## Assignment
List every date that appears with a time of day in the mailing list thread below about a cluster with two STONITH devices, giving each date together with its time.

## Selected extract

[Pacemaker] Cluster with two STONITH devices

Thu Apr 9 18:39:22 UTC 2015

Any thoughts on this would be much appreciated :)

On Wed, Apr 8, 2015 at 5:16 PM, Jorge Lopes <jmclopes at gmail.com> wrote:

> (I'm a bit confused because I received an auto-reply form
> pacemaker-bounces at oss.clusterlabs.org saying this list is inactive now
> but I just received a digest with my mail. I happens that I have resent the
> email to the new list with a bit more information, which was missing in the
> first message. So here it is that extra bit, anyway).
>
> I also have noticed this pattern (with both STONITH resources running):
> 1. With the cluster running without errors, I run "stop docker" in node
> cluster-a-1.
> 2. This leads to the vCenter STONITH to act as expected.
> 3. After the cluster is running again without errors, I run again "stop
> docker" in node cluster-a-1.
> 4. Now, the vCenter STONITH doesn't run and, instead, it is the IPMI
> STONITH that runs. This is unexpected for me, as I was expecting to see the
> vCenter STONITH to run again.
>
>
> On Wed, Apr 8, 2015 at 4:20 PM, Jorge Lopes <jmclopes at gmail.com> wrote:
>
>> Hi all.

## Excerpted records
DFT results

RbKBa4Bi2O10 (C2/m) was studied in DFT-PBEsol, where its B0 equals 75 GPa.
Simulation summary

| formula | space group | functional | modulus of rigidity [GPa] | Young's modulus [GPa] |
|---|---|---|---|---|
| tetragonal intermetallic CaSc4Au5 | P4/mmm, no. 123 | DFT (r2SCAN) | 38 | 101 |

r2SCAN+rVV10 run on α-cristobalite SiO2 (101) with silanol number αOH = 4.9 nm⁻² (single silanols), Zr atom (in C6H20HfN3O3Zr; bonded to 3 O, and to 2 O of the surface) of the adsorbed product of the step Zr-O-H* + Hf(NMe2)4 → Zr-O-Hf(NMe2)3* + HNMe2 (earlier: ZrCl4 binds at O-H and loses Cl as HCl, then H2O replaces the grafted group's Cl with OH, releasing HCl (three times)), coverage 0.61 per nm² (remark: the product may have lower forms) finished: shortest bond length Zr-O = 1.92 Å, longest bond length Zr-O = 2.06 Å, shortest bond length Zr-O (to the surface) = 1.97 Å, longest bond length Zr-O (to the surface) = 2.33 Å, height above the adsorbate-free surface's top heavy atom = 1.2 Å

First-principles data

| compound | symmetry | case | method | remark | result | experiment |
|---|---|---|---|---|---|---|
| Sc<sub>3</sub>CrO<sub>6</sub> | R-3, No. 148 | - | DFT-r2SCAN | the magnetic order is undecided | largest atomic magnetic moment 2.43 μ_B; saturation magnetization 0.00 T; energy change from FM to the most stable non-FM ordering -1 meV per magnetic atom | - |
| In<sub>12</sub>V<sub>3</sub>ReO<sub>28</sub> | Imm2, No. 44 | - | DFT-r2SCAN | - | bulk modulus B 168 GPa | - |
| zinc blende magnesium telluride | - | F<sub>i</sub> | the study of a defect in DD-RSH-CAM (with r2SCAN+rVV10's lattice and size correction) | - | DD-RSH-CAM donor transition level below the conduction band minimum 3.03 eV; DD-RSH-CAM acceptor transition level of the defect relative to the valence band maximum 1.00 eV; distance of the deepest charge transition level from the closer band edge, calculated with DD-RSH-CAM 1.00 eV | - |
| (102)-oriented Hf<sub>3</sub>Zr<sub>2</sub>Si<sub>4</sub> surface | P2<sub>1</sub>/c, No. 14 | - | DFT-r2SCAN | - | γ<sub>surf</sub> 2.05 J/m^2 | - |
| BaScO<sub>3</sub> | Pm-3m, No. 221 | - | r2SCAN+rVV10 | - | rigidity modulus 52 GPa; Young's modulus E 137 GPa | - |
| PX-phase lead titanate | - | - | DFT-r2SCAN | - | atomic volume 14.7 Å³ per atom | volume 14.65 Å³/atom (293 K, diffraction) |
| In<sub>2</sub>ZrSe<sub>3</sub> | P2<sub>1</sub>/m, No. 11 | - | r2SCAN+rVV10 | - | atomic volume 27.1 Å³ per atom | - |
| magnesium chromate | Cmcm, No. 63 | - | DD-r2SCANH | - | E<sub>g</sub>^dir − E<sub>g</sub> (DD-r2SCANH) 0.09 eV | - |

==

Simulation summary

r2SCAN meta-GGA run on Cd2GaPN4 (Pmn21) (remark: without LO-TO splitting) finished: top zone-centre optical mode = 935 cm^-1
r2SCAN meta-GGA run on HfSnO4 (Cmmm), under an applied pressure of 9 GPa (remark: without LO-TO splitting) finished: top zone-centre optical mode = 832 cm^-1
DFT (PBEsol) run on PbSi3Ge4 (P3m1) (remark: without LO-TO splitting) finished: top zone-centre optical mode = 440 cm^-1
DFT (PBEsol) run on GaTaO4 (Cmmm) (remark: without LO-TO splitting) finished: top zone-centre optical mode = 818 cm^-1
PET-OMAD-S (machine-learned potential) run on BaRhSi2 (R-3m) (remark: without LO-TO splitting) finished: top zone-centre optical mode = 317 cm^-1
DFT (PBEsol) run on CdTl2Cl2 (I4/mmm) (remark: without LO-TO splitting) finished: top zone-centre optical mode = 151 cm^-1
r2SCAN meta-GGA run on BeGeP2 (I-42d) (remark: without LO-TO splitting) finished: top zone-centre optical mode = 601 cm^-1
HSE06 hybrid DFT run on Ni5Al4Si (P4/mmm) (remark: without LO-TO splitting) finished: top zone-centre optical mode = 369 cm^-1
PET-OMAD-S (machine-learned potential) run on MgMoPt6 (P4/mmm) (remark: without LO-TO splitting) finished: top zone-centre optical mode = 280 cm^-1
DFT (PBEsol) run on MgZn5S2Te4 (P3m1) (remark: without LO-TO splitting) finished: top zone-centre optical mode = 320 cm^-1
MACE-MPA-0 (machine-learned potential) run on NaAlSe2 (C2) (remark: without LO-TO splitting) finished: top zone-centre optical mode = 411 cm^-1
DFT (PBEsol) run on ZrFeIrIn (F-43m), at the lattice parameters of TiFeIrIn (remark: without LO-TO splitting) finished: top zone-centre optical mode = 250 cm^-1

## Completed exercise
- Thu Apr 9 18:39:22 UTC 2015
- Wed, Apr 8, 2015 at 5:16 PM
- Wed, Apr 8, 2015 at 4:20 PM